The authors also conducted more experiments to show that optimal performance can be achieved by co-tuning network and collective, for more detailed statistics, please refer to the original paper.
Q&A
Q1: What is the rationale behind the tries of shallow buffer in ToR switches and deep buffer in Spine tier?
A1: Firstly, ToR switches, often white-box switches, allow for greater flexibility in managing traffic, such as separating control and data messages into different queues. Secondly, the granularity of the rack typically involves 16 GPUs. This setup minimizes the impact of back pressure, as any issue would only affect a small portion of the network.
Q2: Have you tried any other methods (besides ECMP and flowlet switching), and what are the major challenges behind them?

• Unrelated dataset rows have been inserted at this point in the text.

Computed values

Crystal & Space group & System & Method & Remark & Result \\
\hline
InCuP2Se6 & - & freestanding sheet, uniaxially strained by +2% along a shortest lattice vector & rVV10 & - & ionisation energy 5.09 eV \\
rhombohedral Zn3Cd5SSe7 & R3m, No. 160 & (0001) plane strained biaxially by -1.2% & PBEsol & - & strain along the (0001) plane normal 1.014 % \\
TaMoS3Te & P3m1 & - & PET-OMat-S (machine-learned potential) & doubtful: it includes the strain energy of another functional's geometry & E_f -0.79 eV per atom \\
cubic AlCo & P213, No. 198 & - & PBEsol & - & atomic volume 11.7 Å3/atom \\
VSe2 & - & sheet & PBEsol & - & total magnetic moment per atom 0.32 μ_B/atom \\
tetragonal AuZnScC2 & P-4m2, No. 115 & - & PBE & - & E_f 0.85 eV per atom \\
tetragonal BiScSr2O6 & P4/mmm, No. 123 & - & vdW-DF2 & - & atomic volume 15.7 Å3/atom \\
MoSTe & - & freestanding sheet & HSE06@PBE & doubtful & ionisation energy 4.66 eV \\
monoclinic CrNaS2 & C2/m, No. 12 & - & PBE & - & average nearest-neighbor distance at the 3-coordinate S site 2.433 Å \\
IrPtSi2 & P21/m & +1% biaxial strain in the (010) plane & PBEsol & - & first-shell Pt bond distance (max.) 3.018 Å; strain along the (010) plane normal -0.940 % \\
orthorhombic AlIn3Sc2N6 & Amm2, No. 38 & uniaxial [010] strain of -3% & PBEsol & - & first-shell In bond distance (max.) 2.501 Å; mean transverse normal strain 0.975 % \\
tetragonal Sc2LaS4Br & P4/mmm, No. 123 & +1.5% shear deformation between [001] and [100] & PBEsol & - & CBM effective mass 0.72 mₑ \\
defect chalcopyrite Ga2HgS4 & - & - & PET-OMat-S (machine-learned potential) & - & E_f -0.55 eV per atom \\
RhCo11 & Pmm2 & at 15 GPa & PBEsol & - & atomic volume 10.1 Å3/atom \\
tetragonal GaIn2PSb2 & I-4m2, No. 119 & uniaxial [001] strain of -1% & revTPSS & - & ΔE vs. the undeformed cell 0.518 meV per atom; uniaxial stress (tension positive) -0.458 GPa \\
bcc V & - & - & WC+SOC & - & near-Fermi-level density of states (DOS, window half-width ≈ 0.2 eV) 1.728 states/eV per atom; average Fermi velocity 4.091 10⁵ m/s \\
We ran r2SCAN+D3(BJ) on C16H8Br8GaS4Se8 in C2/c (under uniaxial strain of +0.5% in the [001] direction) and found that its length of lattice vector a is 38.40 Å, its lattice constant b is 7.144 Å, its lattice constant c is 13.10 Å, its D_calc is 3.270 g/cm3, its avg. NN distance rNN is 1.565 Å and its minimum first-shell distance around C is 1.089 Å. Experiment gives C16H8Br8GaS4Se8 (C2/c) a = 38.506, b = 7.214, c = 13.084 Å (293 K, X-ray diffraction, on the paper's own axes).
When MnAlB in C2/m (+1.2% biaxial strain in the (001) plane) is calculated with r2SCAN, the length of lattice vector a is 7.622 Å, the lattice constant b is 2.963 Å, the lattice constant c is 5.546 Å, the D_calc is 4.920 g/cm3, the avg. NN distance rNN is 1.984 Å and the minimum first-shell distance around Al is 2.170 Å.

{"formula": "In8 La2 Zn1", "sg": "P4/mmm", "xc": "r2SCAN", "average atomic basin volume of lanthanum from Bader analysis [Å3]": 23.8, "average atomic basin volume of zinc from Bader analysis [Å3]": 17.7, "average atomic basin volume of indium from Bader analysis [Å3]": 27.8}
{"formula": "Ag1 As1 Sr1", "sg": "P-62m", "xc": "r2SCAN", "average atomic basin volume of strontium from Bader analysis [Å3]": 18.8, "average atomic basin volume of silver from Bader analysis [Å3]": 22.8, "average atomic basin volume of arsenic from Bader analysis [Å3]": 29.9}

When a supported Cu_5 cluster on (2×1) Si(100) with a non-alternating NH2/H termination (one of each per dimer, NH2 on one side of the row only) (energetically best mounded or standing shape) is calculated with r2SCAN+rVV10 (remark: may include a change of the surface itself; an atom lies within the surface), the minimum intra-cluster Cu-Cu bond length is 2.29 Å, the d_min(H_surf) is 1.63 Å, the net Bader charge of the cluster is -0.01 e, the sum of the Hirshfeld spin moments of the cluster atoms is 0.0 μB and the E_adh, frozen free-cluster reference (positive = bound) is 6.08 eV.
When *CHCH2CHC → *CCH2CHC + *H over Ir(211) is calculated with rev-vdW-DF2, the length of the breaking C-H bond in the transition state is 1.45 Å, the magnitude of the TS imaginary frequency with the slab atoms held fixed is 684 1/cm, the net Bader charge of the adsorbate at the transition state is -0.58 e and the zero-point energy correction to the forward activation energy is -0.12 eV.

1. Sc2TiMnSi2 (P-4m2), (001)-oriented surface, 14.1 Å thick layer: r²SCAN (remark: doubtful) net magnetic moment μ 0.23 μ_B/atom
2. Y5Pd4Ga (P4/mmm): r²SCAN density of states within about 0.2 eV of the Fermi energy 0.546 states/eV per atom
3. Ta2VMo3 (P4/mmm): r2SCAN+SOC density of states within about 0.2 eV of the Fermi energy 0.706 states/eV per atom
4. Au5Ag2In3 (C2/c), (001)-oriented surface, 5.2 Å thick layer: SOGGA workfunction 4.33 eV
5. Bi2OS2 (Ibam), Mg at the Bi position (Mg(Bi)), 1 out of 12: PBEsol unit-cell parameter a 6.775 angstrom, b 10.79 angstrom, c-axis lattice parameter 5.649 angstrom, average distance from the dopant site to its 2 nearest neighbors 2.048 angstrom, relative variation of the volume per atom -2.760 %
6. V7Ru5 (Cmmm), (010)-oriented surface, 12.6 Å thick layer: LDA workfunction 4.93 eV
7. enargite-type Cu3SbS4, P at the S position (P(S)) (site 2 of 3), 1 out of 16: PBEsol density of states within about 0.4 eV of the Fermi energy 0.346 states/eV per atom
8. Ta2MoSi2C5 (P3m1), Nb at the Ta position (Nb(Ta)) (site 1 of 2), 25% Nb doping: TPSS density of states within about 0.4 eV of the Fermi energy 0.431 states/eV per atom
9. CuMn2Sn2 (Pmma): AM05 density of states within about 0.4 eV of the Fermi energy 0.681 states/eV per atom, DOS spin polarization near E_F -20.95 %, maximum site-projected spin moment 2.897 Bohr magnetons
10. Ir2Rh (P-3m1), (10-10)-oriented surface, 9.3 Å thick layer: HISS workfunction 5.16 eV
11. B2NP (P-4m2), (100) surface, 7.2 Å film: HSE06 conduction band minimum below the vacuum level 4.44 eV
12. Mg6CrWN8 (Cm): mTASK electron effective mass m* 2.32 m_0
13. TiCoAs (Pnma): vdW-DF-cx density of states within about 0.4 eV of the Fermi energy 0.583 states/eV per atom
14. NaMg2AlSe4 (I-42m), (100) surface, 9.4 Å film: SOGGA (remark: doubtful: it includes the strain energy of another functional's geometry) surface energy σ 0.63 J m⁻²
15. monoclinic Cu2SiS3, Cr at the Cu position (Cr(Cu)) (site 1 of 2), 8.33% Cr doping: PBEsol total spin magnetic moment of the cell 5 Bohr magnetons, maximum site-projected spin moment 3.577 Bohr magnetons
16. vanadium(III) oxyfluoride (VOF) (P41212): HSE06 calculated E_gap 2.49 eV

DFT results

According to LDA, PbSi3 (P-4m2) has a DOS within ~0.2 eV of E_F of 0.062 states/eV per atom. At the HSE06 level, MgHgZn2S4 (R3m) (-2.4% biaxial strain in the (0001) plane) shows an ε_⊥ (normal to the (0001) plane) of 1.738 %. As measured, BiFeO3 (R3c) has a volume of 12.46 Å³/atom (298 K, diffraction). According to r2SCAN, rhombohedral BiFeO3 has an atomic volume of 12.5 Å³ per atom. According to optPBE-vdW, MgZnO2 (Pmn21) has an atomic volume of 12.8 Å³ per atom. At the WC level, AgCoP (F-43m) shows a DOS within ~0.2 eV of E_F of 0.826 states/eV per atom, a mean carrier speed at the Fermi energy of 4.043 10⁵ m/s, an electron spin polarization in an energy window around E_F of -18.97 % and a maximum local spin moment of 0.942 μB. At the MACE-MPA-0 (machine-learned potential) level, Cs2CdSeS (Ima2) shows a polycrystalline transverse sound velocity of 1.252 km/s and a θ_D^el of 124.5 K. At the HSE06 level, Pb3SrO4 (Cmmm) shows an atomic volume of 17.6 Å³ per atom. At the PBEsol level, Ca4GeS5 (I4) (remark: doubtful) shows an electron effective mass m* of 0.43 m0. At the PET-OMAD-S (machine-learned potential) level, BiCuO2 (P6_3/mmc) shows a frequency of the lowest Γ-point optical mode (negative values denote imaginary frequencies) of 16.16 1/cm. At the vdW-DF2 level, LiZn2GaSe4 (I-42m) (remark: without LO-TO splitting) shows a highest phonon wavenumber at q = 0 (without LO–TO splitting) of 330 1/cm. At the PBEsol level, Cs3Rb3Zn2HgTe3 (Imm2) shows a Γ-point frequency of the computational cell's topmost phonon branch of 82.22 1/cm and an energy relative to the composition-weighted average of CsRbHgTe and CsRbZnTe in their F-43m forms of 0.038 meV atom⁻¹. At the r2SCAN level, ordered Ga0.75Al0.25As0.25Sb0.75 (P3m1) shows a frequency of the lowest Γ-point optical mode (negative values denote imaginary frequencies) of 40.45 1/cm.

First-principles data

At the r2SCAN+rVV10 with HSE06 band edges level, the CuNbO3 (110)/TeO2 (101) heterojunction shows a valence band offset ΔEv (positive if lower in TeO2) of 1.08 eV and a conduction band offset ΔEc (positive if lower in TeO2) of -0.805 eV. According to r2SCAN+rVV10 with HSE06 band edges, the Ag3AsS4 (010)/CuInS2 (101) heterojunction has a valence band offset ΔEv (positive if lower in CuInS2) of -0.159 eV and a conduction band offset ΔEc (positive if lower in CuInS2) of 0.241 eV. At the r2SCAN+rVV10 with HSE06 band edges level, the KSmS2 (10-11)/CuGaS2 (110) heterojunction (remark: 4f levels left out) shows a valence band offset ΔEv (positive if lower in CuGaS2) of -0.575 eV and a conduction band offset ΔEc (positive if lower in CuGaS2) of 0.332 eV. At the r2SCAN+rVV10 with HSE06 band edges level, the FeP2 (010)/CuAlSe2 (103) heterojunction shows a valence band offset ΔEv (positive if lower in CuAlSe2) of -0.262 eV and a conduction band offset ΔEc (positive if lower in CuAlSe2) of -0.958 eV.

Calculations on the (10-10) surface of Mo2PtC (space group P-3m1) (5.0 Å film) with r2SCAN+SOC (remark: doubtful) yield a DOS near EF (about ±0.2 eV) of 0.723 states/eV per atom.

Calculations on CuAg2Sn3Sb3 (space group R3) with HSE yield a theoretical bandgap energy of 0.00 eV.

Calculations on a P atom occupying a Te lattice site (P_{Te}) (next to 6 Sn) in PbSnSeTe (space group R-3m) (site fraction 1/8) with HSE (remark: doubtful: the cells may differ in a second way, such as a distortion that only some of them made, so their differences needn't come from the stated change) yield a theoretical maximum bandgap in the neighbourhood of the Fermi energy of 0.255 eV.

Calculations on the (1 1 0) surface plane of TaNb2Mo3 (space group P4/mmm) (6.8 Å slab) with r2SCAN+SOC yield a DOS near EF (about ±0.2 eV) of 1.061 states/eV per atom.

DFT results

Within transition-state theory on HSE06-D3(BJ)//r2SCAN+rVV10, TiI4 adsorbed on methylated a-SiO₂ (SiOCH model) with 2.8 Si-CH₃ and 1.4 OH per nm² (1.45 nm² cell) (remark: not checked against measurements; one patch of a glass that a learned potential made; the slab may have a lower form) is found to have a Arrhenius activation energy of molecular desorption (250 °C) of 0.80 eV, a log10 of the rate constant of molecular desorption in s⁻¹ (150 °C) of 7.7, a log10 of the rate constant of molecular desorption in s⁻¹ (250 °C) of 9.6, a log10 of the rate constant of molecular desorption in s⁻¹ (350 °C) of 10.8 and a log10 of the rate constant of molecular desorption in s⁻¹ (450 °C) of 11.7.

Compound & Case & Functional & Remark & Result \\
\hline
free-standing (101)-oriented film of polar orthorhombic HfO2 (Pmn21, 6 cation layers thick) & indexed on a 3.4 × 5.1 × 3.8 Å cell, with 1 × (OH⁻ added on the positive face and H⁺ added on the negative face) per 26 Å² cell, faces named by its polarization as cut & r2SCAN on r2SCAN+rVV10 geometries & not checked against measurements; the film left that phase as it relaxed, and what it became depends on the search & excess energy per surface area (mean of both faces, relative to the crystal and free H2O at 0 K) 1.350 J/m²; energy relative to the bulk monoclinic (P21/c) phase and free H2O at 0 K 492.2 meV per cation \\
freestanding (011)-oriented ZrO2 thin film 8 cation layers thick, cut from the ferroelectric orthorhombic Pca2_1 phase & polar axis c, with 3 × (O replaced by 2 F) on each face per 38 Å² cell & r2SCAN on r2SCAN+rVV10 geometries & not checked against measurements; includes the effect of the field from its faces' net charge & excess energy per surface area (mean of both faces, relative to the crystal and free HF and H2O at 0 K) -0.821 J/m²; energy relative to the bulk monoclinic (P21/c) phase and free HF and H2O at 0 K -192.3 meV per cation \\
freestanding (111)-oriented Hf0.5Zr0.5O2 thin film 2 cation layers thick, cut from the ferroelectric orthorhombic Pca2_1 phase & polar axis c, Hf and Zr in alternate planes, with 4 H2O taken up on each face per 45 Å² cell & r2SCAN on r2SCAN+rVV10 geometries & not checked against measurements; includes the effect of the field from its faces' net charge & excess energy per surface area (mean of both faces, relative to the crystal and free H2O at 0 K) -0.303 J/m²; energy relative to the bulk monoclinic (P21/c) phase and free H2O at 0 K -160.1 meV per cation \\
Simulation summary

formula & space group & system & theory & average volume per atom [Å3/atom] \\
\hline
TaVIr$_{10}$ & Imm2 & +3.6% (001) biaxial strain & PET-OMat-S (machine-learned potential) & 15.3 \\
Ba3Mn2S6 & I4/mmm & no spin & GGA-PBEsol & 22.4 \\
RuZrN$_2$ & C2/m & - & GGA-PBEsol & 10.4 \\
ordered GaTe$_{0.5}$Se$_{0.5}$ & P-6m2 & - & r2SCAN+D3(BJ) & 27.4 \\
MoFe$_3$ & P6$_3$/mmc & - & PET-OMat-S (machine-learned potential) & 11.7 \\
CuCr$_5$Se$_8$ & F-43m & +2.4% (001) biaxial strain & MACE-MPA-0 (machine-learned potential) & 21.4 \\
SnTiHfS6 & R-3, rhombohedral & ordered R-3 structure with 0% unlike-atom pairs & HSE06+D3 & 22.1 \\
LiNbO3-type ZnGeO$_3$ & - & -1.6% (11-20) biaxial strain & PET-OMat-S (machine-learned potential) & 9.7 \\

A2: It has the operational simplicity of something like ECMP, we can easily test it and then start to tune it. Other approaches maybe too hard and not all NIC vendors support them.
Q3: Whether multi-rail topology could alleviate the low performance issues associated with static routing.
A3: The static routing and all-reduce performance issues mainly arise due to operational reasons and bandwidth limitations. Multi-rail topologies can reduce latency by minimizing network hops, but the trade-offs didn’t justify the shift until reaching higher bandwidths like 400 Gbps.
Personal thoughts
This paper offers valuable insights into the design and operation of RoCE networks for AI training. I appreciate the detailed discussion on routing schemes and congestion control, which are critical for optimizing performance. However, the complexity of tuning these systems and the reliance on proprietary mechanisms pose challenges. Overall, the paper provides a comprehensive overview of Meta’s approach and its practical implications for large-scale AI training.